Our ideas about God have the greatest consequence in our lives. Bible scholar and teacher, A. W. Tozer once said, “What comes into our minds when we think about God is the most important thing about us“
Ideas about God range from an impersonal cosmic force to a cruel task master or cosmic bubble gum machine or a Santa Claus like figure; to a loving heavenly Father. Each of those “theological” ideas lead to a different way of life, affecting everything, to include thoughts that we think, choices that we make, and actions that we commit.
What one believes about the Bible affects daily life in a very profound way. People who believe in the divine inspiration of the Bible (i.e., believe that men moved by the Holy Spirit wrote it) order their lives by its precepts. Those who consider it nothing but a collection of myths, nonsense, fables, stories or non-binding moral suggestions, seek their guidance from some other source. That source will be themselves, culture, or another someone. That source will not be an absolute source, but one that shifts with the whims of the zeitgeist of the times.

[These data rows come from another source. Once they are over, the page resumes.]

First-principles data

Crystal & Space group & Case & Method & Remark & Result & expt. \\
\hline
TiSSe & P3m1 & sheet, 5 layers & PBE+D3(BJ) & doubtful & E_vac − E_F 5.4 eV & - \\
anatase-type SnO2 & I41/amd & Ti substituting for Sn, 1 in 10 & HSE06 & - & calculated max. energy gap near E_F 3.865 eV; calculated HOMO-LUMO gap 3.865 eV & undoped SnO2 (rutile, P42/mnm): band gap = 3.6 eV (direct, low temperature) \\
BiSbSe2Te & C2/m & free-standing 2D crystal, 2-layer slab & PBE+D3(BJ) & - & average nearest-neighbor distance ⟨d_NN⟩ 2.882 Å; distance between the outermost atomic planes 16.91 Å; average layer spacing d_avg 9.652 Å & - \\
(0 1 0)-oriented Fe3Co surface & Cmmm & 8.1 Å thick & PBE & - & magnetic moment 2.4 μB/atom & - \\
CaSiGe & R3m & (11-20) surface, 11.7 Å film & LDA & - & electronic DOS in a window of about ±0.2 eV centered on the Fermi energy 0.277 states/eV per atom & - \\
B2 RuAl & Pm-3m & neutral aluminum monovacancy (VAl), 32-atom supercell, Al-rich conditions & PBEsol & - & defect formation energy 4.6 eV & - \\
(1 0 1)-oriented Gd2O2Se surface & I4/mmm & 10.9 Å thick & PBEsol & - & γ_surf 0.9 J m⁻² & - \\
GeSiP2 & - & Se substituting for P (site 5 of 6) in a sheet, 5.56% Se & PBE & doubtful & E_vac − E_F 4.1 eV & - \\
Cs2SnBr2I4 & Imm2 & - & PBE & - & ΔH_f -1.1 eV/atom & - \\
KCaCO3F & P-6m2 & neutral oxygen monovacancy (VO), 28-site supercell, all Δμ = 0 relative to the elemental phases & PBE & - & defect formation energy 4.6 eV & - \\
ordered Sn0.125Ge0.875 & Amm2 & neutral tin monovacancy (VSn), 32-atom simulation cell & r2SCAN & - & average outward breathing displacement of the defect's nearest neighbours -0.336 Å; maximum atomic displacement in the host lattice 0.571 Å & - \\
CoAl5 & P2/m & neutral Al vacancy (next to 8 Al and 4 Co), under +2% of biaxial strain in the (001) plane ({111} on the underlying cubic axes), 24-atom cell & PBE & - & electronic DOS in a window of about ±0.4 eV centered on the Fermi energy 0.469 states/eV per atom & - \\
HfNi4As2 & - & (001)-cut slab, ca. 8 Å thick, in the ordered crystal's own setting, outermost Ni sites occupied by Fe & revPBE & - & electronic DOS in a window of about ±0.2 eV centered on the Fermi energy 0.940 states/eV per atom; spin polarization near the Fermi level -61.56 %; largest on-site spin moment 2.688 μB & - \\
(11-20)-oriented InScO3 surface & R3c & 8.2 Å thick & HSE06 & - & calculated electronic band gap 3.3 eV & - \\
MoSi3C4 & P3m1 & - & LDA & doubtful: the average over energy may be far from the value at the Fermi level itself, and can even change the other way & electronic DOS in a window of about ±0.4 eV centered on the Fermi energy 0.308 states/eV per atom & - \\
otavite (CdCO3) & - & substitutional boron impurity at the carbon site (BC), 25% B-doped & r2SCAN & doubtful & net μ_spin per cell 0.999 μB & - \\
(0 1 0)-oriented VW3 surface & Cmmm & 4.4 Å thick & PBEsol & - & γ_surf 3.4 J m⁻² & - \\
(10-10)-oriented V3CN2 surface & P-3m1 & 5.1 Å thick & LDA & doubtful: it includes the strain energy of another functional's geometry & γ_surf 2.7 J m⁻² & - \\
Ge2SiC & P3m1 & - & r2SCAN & doubtful: it includes the strain energy of another functional's geometry & ΔH_f 0.4 eV/atom & - \\
Hg2As3I & C2/c & - & PET-OMat-S (machine-learned potential) & without LO-TO splitting & maximum zone-center phonon frequency (no LO-TO splitting) 236 cm^-1 & - \\
RuCo2NiSi8 & P2/m & - & PET-OMat-S (machine-learned potential) & - & volume per atom 14 Å³ per atom & - \\
(1 0 0)-oriented LaPd2Ge2 surface & I4/mmm & 6.5 Å thick & r2SCAN & - & γ_surf 1.3 J m⁻² & - \\
AlIn5TeSe3S2 & - & free-standing 2D crystal & PBEsol & doubtful & valence band maximum below the vacuum level 5.8 eV & - \\
AlGaMgO4 & R3m & - & PBEsol & - & calculated minimum direct band gap 2.928 eV & - \\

DFT results

HfZrMo4 (F-43m), Ta substituting for Zr, 1 in 4 by PBEsol → density of states within about 0.4 eV of the Fermi energy 0.589 states/eV per atom
Si4Ge3Sn (Cm) by PBE → density of states within about 0.4 eV of the Fermi energy 0.104 states/eV per atom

Simulation summary

When Ba₂PdO₃ (Immm) is calculated with DFT-r2SCAN, the volumetric mass density is 6.78 g/cc, the energy relative to the most stable decomposition products is -59 meV per atom and the cohesive energy is 4.97 eV atom⁻¹.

Nevertheless, everyone is entitled to their opinion, but not all opinions are correct. Ideas do have consequences, but as we have seen over the annals of western civilization, bad ideas have victims. Of all the religious sources in existence today, the Bible has something to say about how we should think and decipher the good from the bad.

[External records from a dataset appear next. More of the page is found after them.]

Formula  Space group  Case  Theory  Remark  Result  measured
Hf2GeSiO8  I-4  Nb substituting for Hf (site 1 of 2), 1 in 4  HSE06@PBE  -  calculated widest DOS gap near the Fermi level E_F 3.377 eV; calculated energy of the lowest unoccupied state relative to the highest occupied state 2.564 eV; largest single-site spin moment (m_max) 0.739 Bohr magnetons  -
BaO9Sr2Ti3  P-3m1, #164  Sb replacing Ti (site 1 of 2), 1 of 9 replaced  PBE  doubtful: the moment doesn't fit the electron count, so bands are partly filled on this k-mesh  calculated widest DOS gap near the Fermi level E_F 2.096 eV; calculated energy of the lowest unoccupied state relative to the highest occupied state 0.000 eV  -
BaSrTi2O6  Cm  neutral O interstitial, 30-atom cell  HSE06  -  calculated widest DOS gap near the Fermi level E_F 3.382 eV; calculated energy of the lowest unoccupied state relative to the highest occupied state 3.382 eV  Ba0.5Sr0.5TiO3 (alloy, Pm-3m): optical gap 3.05 eV (film, spin-coated at 5500 rpm on Si(100), annealed 850 C, reflectance Tauc plot)
AlCu2InO4  C2/m, #12  Pd replacing Cu, 25% Pd doping  PBE  -  calculated widest DOS gap near the Fermi level E_F 0.240 eV; calculated energy of the lowest unoccupied state relative to the highest occupied state 0.000 eV  -
2H-Se2W  -  neutral W on the Se site, 24-atom simulation cell  HSE06  -  calculated widest DOS gap near the Fermi level E_F 0.647 eV; calculated energy of the lowest unoccupied state relative to the highest occupied state 0.000 eV  undoped Se2W (P63/mmc): band gap 1.22 eV (indirect)
Ge2N4Si  Pm, #6  Al replacing Ge (site 2 of 4), 1 of 8 replaced  HSEsol  -  calculated widest DOS gap near the Fermi level E_F 3.545 eV; calculated energy of the lowest unoccupied state relative to the highest occupied state 0.000 eV  -
CdMgTe2  P3m1, #156  Br replacing Te (next to 1 Cd and 3 Mg), 1 of 18 replaced  PBE+D4  -  calculated widest DOS gap near the Fermi level E_F 1.024 eV; calculated energy of the lowest unoccupied state relative to the highest occupied state 0.000 eV  -
CdNaP  P63mc, #186  -  PW91  -  calculated widest DOS gap near the Fermi level E_F 0.286 eV; calculated energy of the lowest unoccupied state relative to the highest occupied state 0.286 eV  -
SnSiC2  P3m1  neutral Sn vacancy (site 2 of 3), 36-atom cell  HSE06  doubtful: the moment doesn't fit the electron count, so bands are partly filled on this k-mesh  calculated widest DOS gap near the Fermi level E_F 0.614 eV; calculated energy of the lowest unoccupied state relative to the highest occupied state 0.000 eV; net spin magnetic moment per cell 1.127 Bohr magnetons; largest single-site spin moment (m_max) 0.392 Bohr magnetons  -
CuPt-ordered AlAs2Ga  -  Cd replacing Al, 1 of 7 replaced  AM05  -  calculated widest DOS gap near the Fermi level E_F 0.484 eV; calculated energy of the lowest unoccupied state relative to the highest occupied state 0.000 eV  -
Sb4Se3Te3  P-1  -  r2SCAN+D3(BJ)  -  calculated widest DOS gap near the Fermi level E_F 0.343 eV; calculated energy of the lowest unoccupied state relative to the highest occupied state 0.343 eV  Sb2Se1.5Te1.5 (alloy): optical gap 0.09 eV (optical properties)
wurtzite LiF  P63mc  S substituting for F, 1 in 18  LDA  -  calculated widest DOS gap near the Fermi level E_F 4.714 eV; calculated energy of the lowest unoccupied state relative to the highest occupied state 0.000 eV  undoped LiF (Fm-3m): band gap 13.7 eV (single crystal, direct)
AlAs2In  R3m, #160  -  LAK  -  calculated widest DOS gap near the Fermi level E_F 1.417 eV; calculated energy of the lowest unoccupied state relative to the highest occupied state 1.417 eV  -
Pb2S2SnTe  P3m1, #156  neutral S interstitial, 24-atom simulation cell  HSE06  -  calculated widest DOS gap near the Fermi level E_F 0.584 eV; calculated energy of the lowest unoccupied state relative to the highest occupied state 0.584 eV  -
GaY2N3  P3m1  neutral Y vacancy (site 2 of 2), 24-atom cell  HSE06@PBE  doubtful  calculated widest DOS gap near the Fermi level E_F 0.782 eV  -
AlN2Sc  P4/mmm, #123  neutral missing Sc atom, 32-atom simulation cell  LAK  doubtful: the moment doesn't fit the electron count, so bands are partly filled on this k-mesh  calculated widest DOS gap near the Fermi level E_F 2.048 eV; calculated energy of the lowest unoccupied state relative to the highest occupied state 0.000 eV  -
Ge3Si  Cm, #8  -  HSEsol  -  calculated widest DOS gap near the Fermi level E_F 0.828 eV; calculated energy of the lowest unoccupied state relative to the highest occupied state 0.828 eV  -
Al3GaMg2O8  P1, #1  neutral Ga on the Al site (site 2 of 3), 28-atom simulation cell  PBEsol+D3  -  calculated widest DOS gap near the Fermi level E_F 3.281 eV; calculated energy of the lowest unoccupied state relative to the highest occupied state 3.281 eV  -
AsIn4P3  P-43m, #215  neutral In on the As site, 32-atom simulation cell  HSE06  doubtful: the run may have ended in a false, metastable or unconverged electronic or spin state  calculated widest DOS gap near the Fermi level E_F 0.459 eV; net spin magnetic moment per cell 0.231 Bohr magnetons; largest single-site spin moment (m_max) 0.035 Bohr magnetons  -
MoSe4W  P-3m1, #164  neutral H interstitial defect, 36-atom simulation cell  GFN1-xTB (tight binding)  doubtful: it relaxed to a cell whose proportions differ from the given one's by over 8%  calculated widest DOS gap near the Fermi level E_F 0.818 eV; calculated energy of the lowest unoccupied state relative to the highest occupied state 0.000 eV  Mo0.5W0.5Se2 (monolayer, P63/mmc): optical gap 1.57 eV (monolayer, 300 K, photoluminescence)
Cd2MgO4Zn  Pm, #6  neutral missing Cd atom (site 2 of 2), 32-atom simulation cell  vdW-DF-C09  -  calculated widest DOS gap near the Fermi level E_F 0.786 eV; calculated energy of the lowest unoccupied state relative to the highest occupied state 0.000 eV  -
O5Ta2  Cmmm, #65  neutral missing O atom (site 2 of 3), 28-atom simulation cell  vdW-DF-C09  -  calculated widest DOS gap near the Fermi level E_F 1.438 eV; calculated energy of the lowest unoccupied state relative to the highest occupied state 0.602 eV  O5Ta2 (phase not stated): band gap 4.0 eV (n-type)
GeO8Si3  P-4, #81  neutral missing Si atom (site 1 of 2), 24-atom simulation cell  HSE06@PBE  -  calculated widest DOS gap near the Fermi level E_F 2.670 eV; calculated energy of the lowest unoccupied state relative to the highest occupied state 2.327 eV; net spin magnetic moment per cell 4 Bohr magnetons; largest single-site spin moment (m_max) 0.566 Bohr magnetons  -
Al2CS  P3m1, #156  -  HSE06@PBE  -  calculated widest DOS gap near the Fermi level E_F 2.672 eV; calculated energy of the lowest unoccupied state relative to the highest occupied state 2.672 eV  -
Lu2O7Si2  C2/m, #12  neutral O interstitial, 33-atom simulation cell  HSE06@PBE  -  calculated widest DOS gap near the Fermi level E_F 6.504 eV; calculated energy of the lowest unoccupied state relative to the highest occupied state 6.504 eV  undoped Lu2O7Si2 (C2/m): optical gap 7.15 eV (10 K, exciton peak in synchrotron VUV luminescence excitation)
AgS2Sc  R3m, #160  -  PBE  -  calculated widest DOS gap near the Fermi level E_F 1.232 eV; calculated energy of the lowest unoccupied state relative to the highest occupied state 1.232 eV  -
TiSnS4  I-4  neutral Ti-on-Sn antisite, 30-atom cell  HSE06  -  calculated widest DOS gap near the Fermi level E_F 2.128 eV; calculated energy of the lowest unoccupied state relative to the highest occupied state 2.128 eV  -
HfZrSnSe6  P3m1  neutral Se vacancy (site 5 of 6), 36-atom cell  r2SCAN+D3(BJ)  doubtful: the moment doesn't fit the electron count, so bands are partly filled on this k-mesh  calculated widest DOS gap near the Fermi level E_F 0.256 eV; calculated energy of the lowest unoccupied state relative to the highest occupied state 0.000 eV  -
BaMgO6SrTe  F-43m, #216  -  HSE06@PBE  -  calculated widest DOS gap near the Fermi level E_F 4.033 eV; calculated energy of the lowest unoccupied state relative to the highest occupied state 4.033 eV  -
AsBiLi2O6  R3, #146  -  HSE06@PBE  doubtful  calculated widest DOS gap near the Fermi level E_F 2.981 eV  -
BaSrCa2N2Cl2  R3m  -  HSE06  -  calculated widest DOS gap near the Fermi level E_F 2.558 eV; calculated energy of the lowest unoccupied state relative to the highest occupied state 2.558 eV  -
AlAs2GaIn2P2  Fmm2, #42  Fe replacing Al, 1 of 4 replaced  r2SCAN  -  calculated widest DOS gap near the Fermi level E_F 0.311 eV; calculated energy of the lowest unoccupied state relative to the highest occupied state 0.311 eV  -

The Apostle Paul, in his letter to the church at Philippi provides a list to aide us. He wrote, “whatever is true, whatever is noble, whatever is right, whatever is pure, whatever is lovely, whatever is admirable — if anything is excellent or praiseworthy — think on such things” (Philippians 4:8). Those characteristics are good starting points and are guaranteed to reap good consequences, and not victims. But let us not ever say or think that ideas do not have consequences. They do.
 A.W. Tozer, The Knowledge of the Holy (San Francisco: Harper San Francisco, 1961), 1.